The first European in the area was Major Thomas Mitchell who moved down the Darling from Bourke to what is now Menindee in 1835. Mitchell had a major confrontation with the local Aborigines near present-day Wilcannia during which time he killed at least two people.

The settlement of the area by Victorian pastoralists began in the 1850s and by 27 January 1859 a steamer, the Albury, had made its way up the river and reached the current site of Wilcannia which was known at the time as Mount Murchison Station. Mount Murchison had been named by Mitchell.

Wilcannia (the name reputedly meant 'a gap in the bank where the flood waters escape' in the language of the local Aborigines) was proclaimed in June 1866 and was incorporated as a municipality in 1881.

The township reached its height in the 1880s when it boasted 13 hotels, a population of 3000, and a local newspaper - the Wilcannia Times.
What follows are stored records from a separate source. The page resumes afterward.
Relaxed structures: amorphous SiO2/HfO2 with an oxide layer of 50% Eu and 50% Ta

Each slab has the added oxide between SiO2 below and HfO2 above. Learned potentials melted, quenched and relaxed it. DFT then relaxed only its middle, for up to 12 steps.

A slab (Eu4Hf24O112Si24Ta4), relaxed in r2SCAN:
168
Lattice="10.5 0 0 0 10.5 0 0 0 29" pbc="T T F"
O 3.506 0.895 5.037
O 6.03 0.002 5.164
O 0.724 1.404 5.188
O 8.492 1.073 5.265
O 3.828 8.836 5.476
Si 4.524 10.298 5.7
Si 2.151 1.126 5.92
Si 9.848 1.529 6.045
O 1.508 7.546 6.038
Si 7.138 0.727 6.11
O 4.62 3.964 6.149
O 7.426 4.479 6.093
O 1.972 4.996 6.246
O 9.909 5.659 6.328
O 9.697 3.078 6.451
Si 2.565 8.672 6.52
O 1.912 10.171 6.642
O 6.497 2.115 6.681
Si 0.924 6.165 6.712
O 2.488 2.455 6.816
Si 6.124 3.7 6.752
Si 3.104 3.962 6.817
Si 8.919 4.444 6.799
O 4.598 0.019 7.338
O 7.571 10.186 7.294
O 9.974 0.565 7.358
O 3.237 8.404 7.995
Si 8.942 10.105 8.176
O 6.092 4.233 8.296
O 3.309 4.565 8.282
O 0.801 6.593 8.281
O 8.658 4.427 8.418
O 9.435 8.549 8.41
Si 4.135 9.627 8.623
Si 4.644 3.975 9.132
Si 10.375 7.503 9.269
O 3.15 0.09 9.527
O 8.665 0.37 9.559
O 4.536 2.489 9.731
O 5.2 9.033 9.715
Si 8.451 5.213 9.776
O 9.304 6.543 9.938
O 6.981 5.777 10.021
O 4.807 4.665 10.595
O 0.658 8.013 10.627
O 9.107 4.206 10.868
Si 3.028 0.212 11.139
Si 8.212 0.725 11.068
O 6.929 1.645 11.239
Si 5.926 5.734 11.244
Si 4.792 8.507 11.225
O 4.801 6.916 11.262
O 1.593 0.851 11.563
O 3.354 9.159 11.637
Hf 5.212 2.727 11.682
O 8.092 9.737 11.748
O 9.495 1.348 11.841
O 4.197 0.962 11.986
Si 9.993 4.505 12.164
O 0.512 5.783 12.169
Si 0.455 7.449 12.175
O 6.444 4.473 12.287
O 0.565 3.274 12.416
O 7.043 6.612 12.388
O 5.814 8.933 12.418
Si 0.442 1.582 12.457
O 9.489 7.832 12.776
O 3.904 3.456 12.98
Ta 7.692 8.428 13.001
O 1.505 8.034 13.239
O 8.921 4.666 13.368
Si 7.397 5.295 13.469
O 0.602 1.273 14.014
O 6.258 1.948 13.991
Eu 2.203 3.991 14.031
Eu 4.95 10.421 14.045
O 7.36 9.469 14.521
O 7.747 6.643 14.605
O 6.611 4.496 14.729
O 2.302 5.877 15.023
Hf 2.369 7.769 15.001
O 4.149 8.562 15.087
O 3.405 1.046 15.246
Ta 6.836 2.662 15.569
O 8.256 1.25 15.777
Eu 0.161 0.468 16.001
O 5.914 0.045 16.127
Si 7.571 10.251 16.094
O 2.231 3.141 16.226
Si 3.573 2.192 16.296
O 5.015 3.05 16.261
O 8.28 3.968 16.305
Ta 7.144 5.872 16.291
O 5.431 6.357 16.344
O 1.451 9.013 16.303
O 9.012 9.415 16.309

Relaxed structures: Sc2Ag2Al

Films of Sc2Ag2Al with (110) faces were cut to different thicknesses. Each has the bulk's composition, and bare surfaces. Indices refer to the conventional cell of the ordered crystal (Cmmm). The in-plane lattice was held at the bulk's, and all atoms relaxed.

The (110) surface of Sc2Ag2Al (Cmmm), 4.2 Å film, relaxed in r2SCAN (VASP):
5
Lattice="3.139 0 0 0 7.3117 0 0 0 16.2527" pbc="T T F"
Ag 1.57 3.231 6.66
Sc 0 5.76 7.248
Al 1.57 0.682 8.126
Sc 0 2.917 9.005
Ag 1.57 5.445 9.593

The (110) surface of Sc2Ag2Al (Cmmm), 4.2 Å film, relaxed in PBEsol (VASP):
5
Lattice="3.077 0 0 0 7.2412 0 0 0 16.2527" pbc="T T F"
Ag 1.539 3.159 6.703
Sc 0 5.672 7.213
Al 1.539 0.676 8.126
Sc 0 2.921 9.04
Ag 1.539 5.434 9.55

The (110) surface of Sc2Ag2Al (Cmmm), 12.6 Å film, relaxed in r2SCAN (VASP):
15
Lattice="3.139 0 0 0 7.3117 0 0 0 24.6714" pbc="T T F"
Sc 0 6.136 6.775
Ag 1.57 3.417 7.148
Al 1.57 0.862 8.18
Ag 1.57 5.461 9.004
Sc 0 2.914 9.694
Sc 0 7.227 10.699
Ag 1.57 4.599 11.555
Al 1.57 2.047 12.336
Ag 1.57 6.807 13.117
Sc 0 4.179 13.972
Sc 0 1.18 14.977
Ag 1.57 5.945 15.668
Al 1.57 3.232 16.492
Ag 1.57 0.677 17.523
Sc 0 5.27 17.896

The (110) surface of Sc2Ag2Al (Cmmm), 12.6 Å film, relaxed in PBEsol (VASP):
15
Lattice="3.077 0 0 0 7.2412 0 0 0 24.6714" pbc="T T F"
Sc 0 6.015 6.762
Ag 1.539 3.35 7.17
Al 1.539 0.826 8.188
Ag 1.539 5.399 9
Sc 0 2.885 9.703
Sc 0 7.149 10.71
Ag 1.539 4.56 11.546
Al 1.539 2.027 12.336
Ag 1.539 6.736 13.125
Sc 0 4.147 13.961
Sc 0 1.169 14.969
Ag 1.539 5.897 15.672
Al 1.539 3.229 16.484
Ag 1.539 0.705 17.501
Sc 0 5.281 17.909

In 1879 the Red Lion brewery (it is no longer standing) was built at the northern end of Reid Street. Its great claim to fame was that it was the first brewery which the famous beer baron Edmund Resch built in Australia.

At this time Wilcannia became the third-largest port on the Darling River. In 1887, for example, 222 steamers stopped there. Known as 'Queen City of the West' there was a time when most of the wool from northwestern NSW passed through the port. The town was also at the centre of a number of coach routes which traversed Western NSW. Some of the coaches were built here.

The discovery of gold at Mt Browne (see entries on Milparinka and Tibooburra) saw through-traffic and trade increase in the short term but the development of Silverton and Broken Hill saw the centre of trade shift. When the opal fields of White Cliffs were discovered in the 1890s trade increased again as Wilcannia became the central supply depot for the opal miners and the major recipient of their revenue. Eventually, as road and rail traffic killed the steamer trade the town's importance declined.

In 1892 Wilcannia was hit with a rabbit plague so severe that a man was supposedly employed to remove the rabbits from the streets which had been killed by children on their way to school. By the 1920s, with the arrival of reliable road transport, the town began to decline.